» Exercise
Extract each line of the data below exactly as written.

====

{"compound": "V2Ir3Zn", "space_group": "P4/mmm", "system": "(110) surface, 7.9 Å film", "method": "PBEsol", "work function Φ [eV]": 5.0}
{"compound": "La3Rh2PtSn3", "space_group": "P-62m, hexagonal", "system": "(10-10) facet, thickness t = 19.4 Å", "method": "vdW-DF2", "work function Φ [eV]": 3.2}
{"compound": "Nb2Co2In", "space_group": "P4/mbm", "system": "(100) surface, 3.5 Å film", "method": "PBEsol", "work function Φ [eV]": 4.1}
{"compound": "Ti4VGa5", "space_group": "P4/mmm, tetragonal", "system": "(110) facet, thickness t = 3.9 Å", "method": "PBEsol", "work function Φ [eV]": 4.0}
{"compound": "Hf5Se6Te4", "system": "sheet", "method": "PBEsol", "work function Φ [eV]": 4.9}
{"compound": "ZrRuFeSn", "space_group": "F-43m, cubic", "system": "(110) facet, thickness t = 4.4 Å", "method": "r2SCAN+rVV10", "work function Φ [eV]": 3.9}
{"compound": "La3GeS2", "space_group": "P-3m1, trigonal", "system": "(11-20) facet, thickness t = 8.5 Å", "method": "LDA", "work function Φ [eV]": 3.1}
{"compound": "La3Bi7", "space_group": "Cmmm", "system": "(100) surface, 9.7 Å film", "method": "r2SCAN", "work function Φ [eV]": 4.1}
{"compound": "MoPd2Ge3", "space_group": "Pmc21, orthorhombic", "system": "(110) facet, thickness t = 10.0 Å", "method": "r2SCAN+SOC", "work function Φ [eV]": 4.7}
{"compound": "IrCo2Ga", "space_group": "F-43m, cubic", "system": "(110) facet, thickness t = 6.2 Å", "method": "r2SCAN+rVV10", "work function Φ [eV]": 4.9}
{"compound": "Hf3RuPd2", "space_group": "P4/mmm, tetragonal", "system": "(110) facet, thickness t = 4.5 Å", "method": "r2SCAN", "work function Φ [eV]": 3.8}
{"compound": "IrRh2In4", "system": "(10-11) film, about 8 Å thick (on the ordered crystal's own axes), with Ga for the outermost In", "method": "LDA", "work function Φ [eV]": 4.4}
{"compound": "FeAl", "space_group": "Imma, orthorhombic", "system": "(001) facet, thickness t = 4.1 Å", "method": "HSE06", "remark": "doubtful: the cells may be in different spin or electronic states, so their differences needn't come from the stated change", "work function Φ [eV]": 4.2}
{"compound": "Y3Cu4Zn2", "space_group": "C2/m", "system": "(110) surface, 15.5 Å film", "method": "HSE06", "work function Φ [eV]": 3.5}
{"compound": "V2CAs2", "space_group": "R-3m, rhombohedral", "system": "sheet, 2-layer", "method": "LDA", "work function Φ [eV]": 5.3}
{"compound": "Cd5HgO6", "space_group": "C2/m, monoclinic", "system": "(010) facet, thickness t = 10.0 Å", "method": "r2SCAN", "work function Φ [eV]": 4.9}
{"compound": "MoMnAs", "system": "(110) film, about 8 Å thick (on the ordered crystal's own axes), with Cr for the outermost Mn", "method": "r2SCAN", "remark": "doubtful", "work function Φ [eV]": 4.6}
{"compound": "Hf10Ga6C", "space_group": "P-31m, trigonal", "system": "(11-20) facet, thickness t = 7.9 Å", "method": "HSE06", "work function Φ [eV]": 4.5}
{"compound": "ScGaAl", "space_group": "Pnma", "system": "(001) surface, 7.9 Å film", "method": "r2SCAN", "work function Φ [eV]": 3.3}
{"compound": "SrCaAuAg", "system": "(110) film, roughly 8 Å in thickness, outermost Ag sites occupied by Cu", "method": "MS-PBEl", "work function Φ [eV]": 2.5}
{"compound": "Sc2CrC2", "space_group": "C2/m, monoclinic", "system": "(001) facet, thickness t = 16.5 Å", "method": "r2SCAN", "work function Φ [eV]": 3.2}
{"compound": "YScSb2", "space_group": "Pmmn, orthorhombic", "system": "(100) facet, thickness t = 8.4 Å", "method": "MGGAC", "work function Φ [eV]": 4.2}
{"compound": "TaAu", "system": "(101) film, thickness ≈ 12 Å, indexed as {111} in the underlying cubic cell, Nb substituted for the outermost Ta", "method": "r2SCAN", "work function Φ [eV]": 4.5}
{"compound": "Ta6Mo5Co", "space_group": "Immm, orthorhombic", "system": "(001) facet, thickness t = 20.2 Å", "method": "r2SCAN", "work function Φ [eV]": 4.7}
{"compound": "TiPSe", "system": "(001) film, ca. 12 Å thick, in the ordered crystal's own setting", "method": "HSE06", "work function Φ [eV]": 5.1}
{"compound": "CaZr5N6", "system": "(010) film, thickness ≈ 15 Å, indexed as {110} in the underlying cubic cell, C substituted for the outermost N", "method": "HSE06", "work function Φ [eV]": 3.8}
{"compound": "HfTi2MoN4", "space_group": "P-3m1, trigonal", "system": "(11-20) facet, thickness t = 4.4 Å", "method": "PBEsol", "work function Φ [eV]": 3.5}
{"compound": "LaAuSi", "space_group": "P-6m2, hexagonal", "system": "(11-20) facet, thickness t = 8.6 Å", "method": "PBEsol", "work function Φ [eV]": 3.7}
{"compound": "PtTe2", "space_group": "P63mc, hexagonal", "system": "sheet, 3-layer", "method": "LDA", "work function Φ [eV]": 4.6, "lab value": "PtTe2 (1T, P-3m1): work function = 4.65 eV (single crystal, (001) face, ultraviolet photoelectron spectroscopy)"}
{"compound": "VW2GeSi5", "space_group": "Fmm2, orthorhombic", "system": "(100) facet, thickness t = 9.0 Å", "method": "r2SCAN", "work function Φ [eV]": 4.2}
{"compound": "La8Al2Ge", "space_group": "C2/m", "system": "(001) surface, 6.7 Å film", "method": "LDA", "work function Φ [eV]": 3.3}
{"compound": "IrRhNi2Al4", "space_group": "P4/mmm, tetragonal", "system": "(110) facet, thickness t = 10.4 Å", "method": "HSE06", "work function Φ [eV]": 4.8}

====

» Output of the task
{"compound": "V2Ir3Zn", "space_group": "P4/mmm", "system": "(110) surface, 7.9 Å film", "method": "PBEsol", "work function Φ [eV]": 5.0}
{"compound": "La3Rh2PtSn3", "space_group": "P-62m, hexagonal", "system": "(10-10) facet, thickness t = 19.4 Å", "method": "vdW-DF2", "work function Φ [eV]": 3.2}
{"compound": "Nb2Co2In", "space_group": "P4/mbm", "system": "(100) surface, 3.5 Å film", "method": "PBEsol", "work function Φ [eV]": 4.1}
{"compound": "Ti4VGa5", "space_group": "P4/mmm, tetragonal", "system": "(110) facet, thickness t = 3.9 Å", "method": "PBEsol", "work function Φ [eV]": 4.0}
{"compound": "Hf5Se6Te4", "system": "sheet", "method": "PBEsol", "work function Φ [eV]": 4.9}
{"compound": "ZrRuFeSn", "space_group": "F-43m, cubic", "system": "(110) facet, thickness t = 4.4 Å", "method": "r2SCAN+rVV10", "work function Φ [eV]": 3.9}
{"compound": "La3GeS2", "space_group": "P-3m1, trigonal", "system": "(11-20) facet, thickness t = 8.5 Å", "method": "LDA", "work function Φ [eV]": 3.1}
{"compound": "La3Bi7", "space_group": "Cmmm", "system": "(100) surface, 9.7 Å film", "method": "r2SCAN", "work function Φ [eV]": 4.1}
{"compound": "MoPd2Ge3", "space_group": "Pmc21, orthorhombic", "system": "(110) facet, thickness t = 10.0 Å", "method": "r2SCAN+SOC", "work function Φ [eV]": 4.7}
{"compound": "IrCo2Ga", "space_group": "F-43m, cubic", "system": "(110) facet, thickness t = 6.2 Å", "method": "r2SCAN+rVV10", "work function Φ [eV]": 4.9}
{"compound": "Hf3RuPd2", "space_group": "P4/mmm, tetragonal", "system": "(110) facet, thickness t = 4.5 Å", "method": "r2SCAN", "work function Φ [eV]": 3.8}
{"compound": "IrRh2In4", "system": "(10-11) film, about 8 Å thick (on the ordered crystal's own axes), with Ga for the outermost In", "method": "LDA", "work function Φ [eV]": 4.4}
{"compound": "FeAl", "space_group": "Imma, orthorhombic", "system": "(001) facet, thickness t = 4.1 Å", "method": "HSE06", "remark": "doubtful: the cells may be in different spin or electronic states, so their differences needn't come from the stated change", "work function Φ [eV]": 4.2}
{"compound": "Y3Cu4Zn2", "space_group": "C2/m", "system": "(110) surface, 15.5 Å film", "method": "HSE06", "work function Φ [eV]": 3.5}
{"compound": "V2CAs2", "space_group": "R-3m, rhombohedral", "system": "sheet, 2-layer", "method": "LDA", "work function Φ [eV]": 5.3}
{"compound": "Cd5HgO6", "space_group": "C2/m, monoclinic", "system": "(010) facet, thickness t = 10.0 Å", "method": "r2SCAN", "work function Φ [eV]": 4.9}
{"compound": "MoMnAs", "system": "(110) film, about 8 Å thick (on the ordered crystal's own axes), with Cr for the outermost Mn", "method": "r2SCAN", "remark": "doubtful", "work function Φ [eV]": 4.6}
{"compound": "Hf10Ga6C", "space_group": "P-31m, trigonal", "system": "(11-20) facet, thickness t = 7.9 Å", "method": "HSE06", "work function Φ [eV]": 4.5}
{"compound": "ScGaAl", "space_group": "Pnma", "system": "(001) surface, 7.9 Å film", "method": "r2SCAN", "work function Φ [eV]": 3.3}
{"compound": "SrCaAuAg", "system": "(110) film, roughly 8 Å in thickness, outermost Ag sites occupied by Cu", "method": "MS-PBEl", "work function Φ [eV]": 2.5}
{"compound": "Sc2CrC2", "space_group": "C2/m, monoclinic", "system": "(001) facet, thickness t = 16.5 Å", "method": "r2SCAN", "work function Φ [eV]": 3.2}
{"compound": "YScSb2", "space_group": "Pmmn, orthorhombic", "system": "(100) facet, thickness t = 8.4 Å", "method": "MGGAC", "work function Φ [eV]": 4.2}
{"compound": "TaAu", "system": "(101) film, thickness ≈ 12 Å, indexed as {111} in the underlying cubic cell, Nb substituted for the outermost Ta", "method": "r2SCAN", "work function Φ [eV]": 4.5}
{"compound": "Ta6Mo5Co", "space_group": "Immm, orthorhombic", "system": "(001) facet, thickness t = 20.2 Å", "method": "r2SCAN", "work function Φ [eV]": 4.7}
{"compound": "TiPSe", "system": "(001) film, ca. 12 Å thick, in the ordered crystal's own setting", "method": "HSE06", "work function Φ [eV]": 5.1}
{"compound": "CaZr5N6", "system": "(010) film, thickness ≈ 15 Å, indexed as {110} in the underlying cubic cell, C substituted for the outermost N", "method": "HSE06", "work function Φ [eV]": 3.8}
{"compound": "HfTi2MoN4", "space_group": "P-3m1, trigonal", "system": "(11-20) facet, thickness t = 4.4 Å", "method": "PBEsol", "work function Φ [eV]": 3.5}
{"compound": "LaAuSi", "space_group": "P-6m2, hexagonal", "system": "(11-20) facet, thickness t = 8.6 Å", "method": "PBEsol", "work function Φ [eV]": 3.7}
{"compound": "PtTe2", "space_group": "P63mc, hexagonal", "system": "sheet, 3-layer", "method": "LDA", "work function Φ [eV]": 4.6, "lab value": "PtTe2 (1T, P-3m1): work function = 4.65 eV (single crystal, (001) face, ultraviolet photoelectron spectroscopy)"}
{"compound": "VW2GeSi5", "space_group": "Fmm2, orthorhombic", "system": "(100) facet, thickness t = 9.0 Å", "method": "r2SCAN", "work function Φ [eV]": 4.2}
{"compound": "La8Al2Ge", "space_group": "C2/m", "system": "(001) surface, 6.7 Å film", "method": "LDA", "work function Φ [eV]": 3.3}
{"compound": "IrRhNi2Al4", "space_group": "P4/mmm, tetragonal", "system": "(110) facet, thickness t = 10.4 Å", "method": "HSE06", "work function Φ [eV]": 4.8}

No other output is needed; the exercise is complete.